- [What you are asked to do]:
Retype, character for character, the line containing "With HSE, we obtain for NaLaCu2I6" along with each line after it through the end of the data, and only those.

[Dataset entries]
With r2SCAN+D3(BJ), we obtain for PuBr3 in Cmcm a net magnetization of 1.25 μB per atom. Calculations on the (110) surface of MgAgAs-type ErAuSn (4.7 Å slab) with r²SCAN yield a work function Φ of 3.74 eV. Calculations on the (100) surface of tetragonal MgZrAg in P4/nmm (11.5 Å slab) with EAM (force field) yield a specific surface energy of 1.04 J m⁻². Calculations on Pb_Ga in monoclinic TiGa2F8 in C2/m (substituted fraction x = 1/6) with DSH (remark: doubtful) yield a computed maximum gap around the Fermi energy of 3.002 eV. With PBEsol, we obtain for a neutral Ag interstitial in Ca2AgTeO6 in P1 (30-atom cell) a max. displacement of host atoms of 1.559 angstrom. With r²SCAN, we obtain for the (100) surface of monoclinic La4GaSb in C2/c (4.1 Å slab) a density of states N(E) averaged over approximately E_F ± 0.2 eV of 1.496 states/eV per atom. With rev-vdW-DF2, we obtain for the (100) surface of tetragonal Li2SrSnSe4 in I-42m (10.5 Å slab) a VBM depth below vacuum of 6.32 eV. Calculations on the (11-20) surface of rhombohedral Na2ZrTeO6 in R-3 (11.1 Å slab) with r²SCAN yield a specific surface energy of 1.41 J m⁻². With HSE06, we obtain for Br_I in trigonal ThPbI6 in P-31c (substituted fraction x = 1/24) an a of 7.791 angstrom, a lattice constant c of 14.22 angstrom, an avg. dopant–NN distance (2 neighbors) of 3.002 angstrom and a lattice volume change on a per-atom basis of -0.539 %. Calculations on the (010) surface of orthorhombic Ag2In in Pnma (8.4 Å slab) with r²SCAN yield a specific surface energy of 0.82 J m⁻². Calculations on IrRhAl4 in C2/m with r²SCAN yield an a of 8.583 angstrom, a cell parameter along the b axis of 3.558 angstrom, a lattice constant c of 5.836 angstrom, a theoretical density of 7.985 g/cc, an average nearest-neighbour interatomic distance of 2.618 angstrom and a lattice parameter β (conventional cell) of 109.8 deg. With r²SCAN, we obtain for rhombohedral RbBS2 in R-3c an E_form of -1.05 eV per atom. Calculations on orthorhombic Pt5LiAg2 in Fmmm with r²SCAN yield an a of 5.517 angstrom, a cell parameter along the b axis of 5.519 angstrom, a lattice constant c of 16.02 angstrom, a theoretical density of 16.32 g/cc, an average nearest-neighbour interatomic distance of 2.712 angstrom and a mean Li–neighbor distance (12 nearest neighbors) of 2.717 angstrom. With r2SCAN+rVV10, we obtain for Ga5AlN5As in P3 a computed maximum gap around the Fermi energy of 1.733 eV and a computed energy of the lowest unoccupied state relative to the highest occupied state of 1.733 eV. Calculations on a neutral Eu-on-Pt antisite in EuPtSi in P213 (24-atom cell) with r²SCAN yield a density of states N(E) averaged over approximately E_F ± 0.4 eV of 1.685 states/eV per atom, a spin polarisation near the Fermi level of 81.85 %, a total magnetization of the cell of 63.56 Bohr magnetons and a max. atomic spin moment m_s of 6.915 Bohr magnetons. Calculations on orthorhombic YScGa in Pnma with HSE06 (remark: doubtful: it includes the strain energy of another functional's geometry) yield an E_form of -0.55 eV per atom. With EAM (force field), we obtain for tetragonal Mg5Ta4 in I4/mmm (remark: doubtful: it relaxed to a cell whose proportions differ from the given one's by over 8%) a second-order elastic constant C11 of 91.44 GPa, a second-order elastic constant C12 of 96.90 GPa, a second-order elastic constant C13 of 77.72 GPa, a second-order elastic constant C33 of 120.4 GPa, a second-order elastic constant C44 of 57.01 GPa and a maximum phonon frequency at Γ (simulation cell) of 306.6 cm⁻¹. Calculations on a 2D sheet of monoclinic At2Br in C2 (number of layers: 1) with LDA yield an EA of 5.22 eV. With HSE06, we obtain for the (11-20) surface of rhombohedral CuGeAsS in R3m (7.6 Å slab) a computed smallest direct gap of 1.396 eV. Measurements on Mg0.4Zn0.6O (alloy, wurtzite, P63mc) find an optical gap of 4.35 eV (film, 298 K, approximate, excitonic absorption edge, barrier layers, optical transmittance). With HSE06, we obtain for monoclinic ordered Mg0.4Zn0.6O in C2 a computed energy gap of 3.42 eV. As measured, Cu2SiS3 (phase not stated) has a band gap of 2.56 eV. With HSE06, we obtain for Cu2SiS3 in Fdd2 a computed energy gap of 2.18 eV. Calculations on the (010) surface of orthorhombic HfTi2N2 in Immm (4.1 Å slab) with PET-OMAD-S (machine-learned potential) yield a specific surface energy of 1.86 J m⁻². Calculations on Zr_Ti in monoclinic TiPt7 in C2/m (substituted fraction x = 1/4) with HSE06 yield a density of states N(E) averaged over approximately E_F ± 0.4 eV of 0.606 states/eV per atom. Calculations on neutral V_Co (site 3 of 5) in orthorhombic LaHfCo10 in Pmmm (24-atom host supercell, chemical potentials taken from the elemental phases) with SOGGA (remark: doubtful: it includes the strain energy of another functional's geometry) yield a formation energy of 1.67 eV. Calculations on neutral H_i in monoclinic YScTa2O8 in P2 (24-atom host supercell, chemical potentials taken from the elemental phases) with r²SCAN yield a formation energy of 2.07 eV. Calculations on monoclinic ordered GeMgSe1.5Te0.5 in Cm with PBEsol yield a photon energy at which the absorption coefficient reaches 10 μm⁻¹ of 1.396 eV, a R(589 nm) of 56.85 %, an optical constant n at 589 nm of 4.779, an extinction coefficient κ (λ = 589 nm) of 3.302, an optical constant n at 193 nm of 1.670 and an extinction coefficient κ (λ = 193 nm) of 2.070. Calculations on O_F (6-fold site) in tetragonal Rb2PdF5 in P4/mmm (substituted fraction x = 1/20) with PBEsol yield a density of states N(E) averaged over approximately E_F ± 0.4 eV of 0.153 states/eV per atom. With r2SCAN+rVV10, we obtain for a neutral Ta-on-Cr antisite in Ta4MoCr in P4/mmm (24-atom cell, from the pure elements) a formation energy of 0.19 eV. With r²SCAN, we obtain for the (110) surface of monoclinic Pd2Au3Sn2 in C2/m (9.8 Å slab) a work function Φ of 4.58 eV. With r²SCAN, we obtain for D022 VPd3 in I4/mmm a density of states N(E) averaged over approximately E_F ± 0.4 eV of 0.880 states/eV per atom, a spin polarisation near the Fermi level of 36.72 % and a max. atomic spin moment m_s of 1.368 Bohr magnetons. With r²SCAN, we obtain for the (110) surface of Ir2Co3 in I4/mmm (5.6 Å film) a computed energy gap of 0.00 eV. Calculations on monoclinic TiGaF5 in C2/c with HSE06 yield a computed maximum gap around the Fermi energy of 3.201 eV and a computed energy of the lowest unoccupied state relative to the highest occupied state of 3.201 eV.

DFT results

Calculations on hexagonal MgNi₂Te₃ (space group No. 182) (+1.6% biaxial strain in (0001), no Poisson relaxation) with GGA-PBEsol yield an average DOS within approximately ±0.4 eV of the Fermi level of 0.618 states/eV per atom, a strain energy E_s of 5.844 meV atom⁻¹ and an average in-plane stress (σ_xx + σ_yy)/2 (tensile > 0) of 2.836 GPa.
Calculations on α-KrF₂ (under 4 GPa pressure) with HSE06+D3 (remark: doubtful) yield a hole effective mass (harmonic mean over directions) of 2.162 m₀.
Calculations on SrBaNb2O6 (space group P4/mmm) with GGA-PBEsol yield an average DOS within approximately ±0.2 eV of the Fermi level of 0.249 states/eV per atom.
Calculations on Mg7S5Se2 (space group R-3m) (-0.8% biaxial strain in the (0001) plane) with MACE-MPA-0 (machine-learned potential) yield a strain energy E_s of 1.171 meV atom⁻¹ and an average in-plane stress (σ_xx + σ_yy)/2 (tensile > 0) of -1.281 GPa.
Calculations on orthorhombic InGaSTe (space group No. 46) (under 6 GPa pressure) with r²SCAN (remark: doubtful) yield a distance from gallium to the closest atom in its first coordination shell of 3.095 Å.
Calculations on CsAg2OCl (space group P4/mmm) with GGA-PBEsol yield a volume per atom of 24 A^3/atom.
Calculations on trigonal InAlN₂ (space group No. 156) with r²SCAN yield a hole effective mass (harmonic mean over directions) of 0.493 m₀.
Calculations on AuCu3-type TmIn₃ with PBEsol+U yield an average DOS within approximately ±0.2 eV of the Fermi level of 2.228 states/eV per atom, an average electron speed at the Fermi level of 1.928 10⁵ m/s, a degree of spin polarisation around E_F of -81.52 % and a maximum local spin moment of 1.254 μ_B.
With GGA-PBEsol, we obtain for CaPdAgPb2 (space group I-4m2) a formation energy from the elements of -0.2 eV per atom.
Calculations on tetragonal CdZn₄O₅ (space group No. 139) with HSE yield a formation energy from the elements of -1.3 eV per atom.
Calculations on triclinic C₂₂H₂₄S₂ (space group No. 2) (under 0.5 GPa pressure) with GAM (remark: doubtful) yield a hole effective mass (harmonic mean over directions) of 3.640 m₀.
Calculations on tetragonal La₂AsBi (space group No. 123) with BLYP yield a c33 of 111.0 GPa, a c44 of 23.58 GPa, a VRH Poisson's ratio of 0.239, a longitudinal wave velocity of the polycrystalline aggregate of 3.718 km/s, a transverse acoustic velocity v_T in polycrystalline form of 2.177 km/s and an elastic-constant Debye temperature T_D of 219.0 K.
Calculations on monoclinic Sc₂Mn₂CSi₂ (space group No. 12) (spin-restricted) with r²SCAN yield an average DOS within approximately ±0.2 eV of the Fermi level of 0.768 states/eV per atom and a ΔE vs. FM start of 206.3 meV per Mn atom.
Calculations on tetragonal Ni₂FeCo (space group No. 119) with MEAM (force field) (remark: without LO-TO splitting) yield a highest Γ-point phonon frequency of 303 cm-1.
As measured, Na3AlF6 (P21/c) has a refractive index of 1.35 (at 5000 nm). With G0W0+BSE, we obtain for tetragonal Na₃AlF₆ (space group No. 139) a binding energy of the lowest Q = 0 exciton of 2.007 eV and a refractive index at 589 nm including excitonic effects of 1.303.
With r²SCAN, we obtain for rhombohedral Cd₂InBiO₆ (space group No. 146) a volume per atom of 13 A^3/atom.
Measurements on C10F8 (P21/c) at ambient pressure find a volume of 11.76 Å³/atom (100 K, diffraction). With HSE06+D3(BJ), we obtain for monoclinic C₁₀F₈ (space group No. 14) (under 1.5 GPa pressure) a volume per atom of 11 A^3/atom.
With HSE, we obtain for monoclinic Cs₂CoSeSF (space group No. 8) (+1% uniaxial deformation along [112̄0]) (remark: doubtful) an electron band mass of 0.75 m₀.
With HSE, we obtain for trigonal Sn₃Ge₂Si₇ (space group No. 156) (remark: doubtful: it includes the strain energy of another functional's geometry) a formation energy from the elements of 0.1 eV per atom.
Calculations on monoclinic Ru₅Rh (space group No. 12) with SevenNet-0 (machine-learned potential) yield a volume per atom of 14 A^3/atom.
With MACE-MPA-0 (machine-learned potential), we obtain for fluorite-type NpH₂ ((001) biaxial strain, ε = +2.4%) (remark: not the ground state) a volume per atom of 12 A^3/atom.
With HSE, we obtain for monoclinic Na₂ScBiSe₂S₂ (space group No. 10) ((001) biaxial strain, ε = +0.5%) a lattice constant a of 6.993 Å, a b-axis lattice constant of 3.999 Å, a c-axis length of 7.202 Å, a density of 4.566 g/cc, a mean distance to the closest neighbouring atom of 2.760 Å and a distance from selenium to the closest atom in its first coordination shell of 2.749 Å.
With r²SCAN+rVV10, we obtain for monoclinic MnRuBr₆ (space group No. 12) a volume per atom of 27 A^3/atom.
With DFT-LDA, we obtain for NpCuSbO (space group P4/nmm) a volume per atom of 17 A^3/atom.
Calculations on hexagonal Zr₃Pd₂NiAl₃ (space group No. 189) (-0.5% uniaxial deformation along [112̄0]) with r²SCAN yield a volume per atom of 17 A^3/atom.
With HSE, we obtain for NaLaCu2I6 (space group R-3) a calculated energy band gap of 3.5 eV.
Calculations on orthorhombic Zn₂GaMg (space group No. 51) with optB88-vdW yield an average DOS within approximately ±0.2 eV of the Fermi level of 0.302 states/eV per atom.
With r²SCAN+D3(BJ), we obtain for rhombohedral SbGaSe₂Te (space group No. 160) (under 4 GPa pressure) a volume per atom of 24 A^3/atom.
With GGA-PBEsol, we obtain for orthorhombic Y₅ScGa₂O₂ (space group No. 38) a volume per atom of 20 A^3/atom.
With r²SCAN, we obtain for monoclinic Mg₂Sc₂Pd₃Pt₉ (space group No. 8) (Cm-type order, 33% pairs of dissimilar atoms) a volume per atom of 15 A^3/atom.
With HSE, we obtain for tetragonal AgCuIn₂S₄ (space group No. 121) (+3.38% [001]/[110] shear strain) a calculated direct band gap of 1.205 eV, a median optical transition energy of 6.512 eV, a strain energy E_s of 2.410 meV atom⁻¹ and a shear stress of 1.012 GPa.
With MACE-MPA-0 (machine-learned potential), we obtain for tetragonal Hf₈Ta (space group No. 139) a formation energy from the elements of 0.1 eV per atom.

- [Written reply]:
With HSE, we obtain for NaLaCu2I6 (space group R-3) a calculated energy band gap of 3.5 eV.
Calculations on orthorhombic Zn₂GaMg (space group No. 51) with optB88-vdW yield an average DOS within approximately ±0.2 eV of the Fermi level of 0.302 states/eV per atom.
With r²SCAN+D3(BJ), we obtain for rhombohedral SbGaSe₂Te (space group No. 160) (under 4 GPa pressure) a volume per atom of 24 A^3/atom.
With GGA-PBEsol, we obtain for orthorhombic Y₅ScGa₂O₂ (space group No. 38) a volume per atom of 20 A^3/atom.
With r²SCAN, we obtain for monoclinic Mg₂Sc₂Pd₃Pt₉ (space group No. 8) (Cm-type order, 33% pairs of dissimilar atoms) a volume per atom of 15 A^3/atom.
With HSE, we obtain for tetragonal AgCuIn₂S₄ (space group No. 121) (+3.38% [001]/[110] shear strain) a calculated direct band gap of 1.205 eV, a median optical transition energy of 6.512 eV, a strain energy E_s of 2.410 meV atom⁻¹ and a shear stress of 1.012 GPa.
With MACE-MPA-0 (machine-learned potential), we obtain for tetragonal Hf₈Ta (space group No. 139) a formation energy from the elements of 0.1 eV per atom.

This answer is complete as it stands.